* _EXERCISE AIM_:
Check each statement against the text on game genre prediction below, answering yes or no and quoting the deciding words.
1. The list of predicted genres is read-only for the admin.
2. The data was collected through an API.
3. Genre prediction is treated as a multi-class classification problem.

* _GIVEN TEXT_:
------------------------------------

- Accademic year: 2019/20
- CdS: Artificial Intelligence and Data Mining Engineering
- Students: Matilde Mazzini and Marsha Gรณmez Gรณmez
- Project Name: Games Genre Prediction
Websites like Rawg and Steam offer huges database of video games description to allow the users to browse and read about their favourite games. They offer the possibility to browse these games info pages per genre, to help users selecting the game of interest based on the genre. The genre tagging process is complex and time consuming: games are assigned to one or more genres based on the proposals sent by the users and consumers. If we can automatize this process of game tagging, not only will it be fast, save human effort but it will be more accurate than an untrained human as well.
We collected data using one of many available API on internet. We relied on text analysis of the Description/Summary of the video games data collected and trained our classifiers using text analysis techniques.
GIAR (Games information and Ratings) is an application that collects information and ratings about videogames. An admin can insert a new game in the GIAR database accessig the Insert New Game page. During this process the admin should specify many information about the game like: name, release date, description, genre and many more.
The idea of the project is to add a genre prediction feature to the existing GIAR application to make the process of inserting a new game faster.
After the admin loads a description of a game on the insert a new game page
, the application offers the possibility to predic the multiple genres to which a game belongs and proposes the result in a list that the admin can modify.
Because of the fact that a game can be (and often so) associated with more than one genres, this is not a multi-class classification problem, where there’s only one label per observation, but it is a multi-label classification problem, where multiple labels may be assigned to each instance.
- Many class values c={c1,c2,...ck}
- An object may belong to only one class. Oj -> Cj
A standard k-fold cross validation may be used to evaluate this classifier, because one object may belong to only one class and the confusion matrix it is easy to construct.
- Many class values c={c1,c2,...ck}
- An object may belong to multiple class. Oj -> (Cj,Cp,Cq)
Most of the classifiers we studied work like multi-class classifiers: they assign one class to each object. We need to find a classifier that assign multiple class to a single object. This will be implemented like this:
- Creating a 2-class classifier per each class like binary classifiers do (recognize one class, discard others).
- Use such models in parallel.

------------------------------------

* _DATASET EXTRACT_:

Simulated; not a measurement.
{"formula": "Zn8Se7S", "space_group": "F-43m", "property": "point defect", "of": {"defect": "Se vacancy", "site": ["Se", "4a", 0, 0, 0]}, "method": {"name": "HSE06 supercell at one k-point, with the atoms relaxed from where r²SCAN left them after a search in PBEsol, and corrected for its size, with r²SCAN's changes of energy in a larger supercell of 128 atoms", "program": "VASP 6.6.1, with our DFT code for the band gap and the permittivities, and pydefect 0.10.1 for the correction", "known_error": "Seven anion vacancies' levels were 0.5 eV from measured ones on average; those tests had no larger supercell and no relaxation in the hybrid."}, "notes": ["An element's sites are numbered in the order in which the structure lists them.", "The remaining notes are on the crystal's structure and ground state.", "The gap in r²SCAN is typically 20 to 30% too narrow, by our tests."], "caution": "Some of these results are doubtful; see the notes after them.", "structure": {"cell": {"a": 11.264}, "sites": [["Zn", "16e", 0.1252, 0.1252, 0.1252], ["Zn", "16e", 0.6216, 0.6216, 0.6216], ["Se", "4a", 0, 0, 0], ["Se", "24g", 0.5006, 0.25, 0.25], ["S", "4b", 0.5, 0.5, 0.5]], "relaxed_in": "r²SCAN", "starting_structure": "an ordered model of a disordered alloy, made by putting other elements into a structure from the Materials Project or the Crystallography Open Database and relaxing it with the learned potential PET-OMat"}, "values": {"host_band_gap_eV": 2.46, "stable_charges": [2, 0], "further_charges_may_be_stable": true, "transition_levels": [{"charges": "+2/0", "above_valence_band_eV": 1.44, "below_conduction_band_eV": 1.02}]}, "ground_state": {"method": "r²SCAN", "program": "our DFT code", "energy_above_hull_meV_per_atom": 5, "magnetic_order": "none"}, "notes_on_the_results": {"notes": ["Charges from +2 to 0 were calculated, in a supercell of 64 atoms whose images lie 11.3 Å apart. There, at one mean-value k-point, away from Γ, VASP relaxed 14 defect structures with PBEsol, and then, with r²SCAN, the best at each charge that the defect held. A relaxation stops, often at its first step in the second functional, once it is predicted to gain under 4 meV more in the first or 8 meV in the second, and that gain is counted. One that runs out of steps may have up to 50 meV left. The size correction (after Kumagai and Oba) uses a static permittivity of 9.4. Each of two sites of Se had its own search through the charges. The numbers here are for the site Se1, on which the defect costs least in r²SCAN, to within 0.1 eV, in mid-gap.", "VASP then relaxed the perfect cell and two of the defect's structures in HSE06, on the same lattice. The perfect cell's atoms moved by up to 0.01 Å, which gained 0.00 eV, and the defect's structures were given the same moves beforehand. The valence-band top is the perfect cell's highest level, moved by r²SCAN's step from its k-point to the true top. The gap of 2.46 eV is HSE06's by our DFT code on r²SCAN's structure, less the 0.01 eV by which relaxing narrowed it at the cell's k-point.", "With r²SCAN, VASP also relaxed the states that are stable or nearly so in a larger supercell, of 128 atoms whose images lie 15.9 Å apart, and corrected them likewise. That changed their energies by 0.00 eV at +2 and +0.04 eV at 0. HSE06 wasn't run in that cell, and its energies at those charges are given the same changes.", "As the Fermi level rises through the gap, the defect's charge seems to go from +2 to 0. (+2/0) lies 1.44 eV above the valence-band top and 1.02 eV below the conduction-band bottom. It takes more than one electron at once (negative U), and there the charge +1 lies 0.93 eV higher by a hydrogen-like estimate. No negative state was found to be stable in the gap.", "Counting from the valence-band top, the study from r²SCAN's energies, in HSE06's gap of 2.47 eV on r²SCAN's structure, has (+2/0) at 1.39 eV.", "At a charge of +2, its 4 nearest Zn (at first 2.45 Å away) move about 0.6 Å outwards. At a charge of 0, its 4 nearest Zn (at first 2.45 Å away) move by up to 0.6 Å outwards and 0.6 Å inwards.", "The defect's own relaxation in HSE06 gained 0.01 eV at +2 and 0.01 eV at 0.", "No run was made at a negative charge, since the search stops where PBEsol shows no level of the defect's own for more electrons, so such a state isn't ruled out.", "The levels on the other site are only for information, and are from r²SCAN's energies in the first supercell, counted from HSE06's valence-band top. On Se2 it costs 0.12 eV more in mid-gap, and has (+2/0) at 1.35 eV.", "The study in r²SCAN has these doubts, which the hybrid hasn't tested. A separate search, for the crystal's doping limits, found this defect lower in the first supercell, with a formation energy at the valence-band top of 6.81 eV at a charge of −2, though perhaps on another site. So a stable charge or a level may be missing or wrong here.", "HSE06 often makes so wide a gap too narrow, by a few tenths of an eV or, in the widest, by over 2 eV, so levels may lie further from one edge or both than is given, and one just inside the true gap may be missed."]}, "run_times": {"this_property": ["Our DFT code, r²SCAN single point (16 atoms, 3×3×3 k-mesh): 11 s on 4 vCPUs (AMD EPYC).", "Our DFT code, HSE06 single point with band energies (16 atoms, 3×3×3 k-mesh, bands at 1 k-point): 40 s on 16 vCPUs (AMD EPYC).", "Our DFT code, r²SCAN single point with band energies (16 atoms, 4×4×4 k-mesh, bands at 4 k-points): 17 s on 4 vCPUs (AMD EPYC).", "Our DFT code, r²SCAN DFPT Γ-point phonons, permittivity and Born charges with their ground state (16 atoms, 4×4×4 k-mesh, further k-points of its own for the field's response): 63 s on 16 vCPUs (AMD EPYC).", "pydefect, finite-size charge corrections, 13 runs: 2 to 3 s each on 4 vCPUs, summing to 32 s.", "Its runs, timed or not, include those on the perfect crystal, and the semilocal search for the defect's structures."]}}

------------------------------------

* _RESPONSE TO THE EXERCISE_:
1. No: the application "proposes the result in a list that the admin can modify".
2. Yes: "We collected data using one of many available API on internet".
3. No: "this is not a multi-class classification problem" and "it is a multi-label classification problem".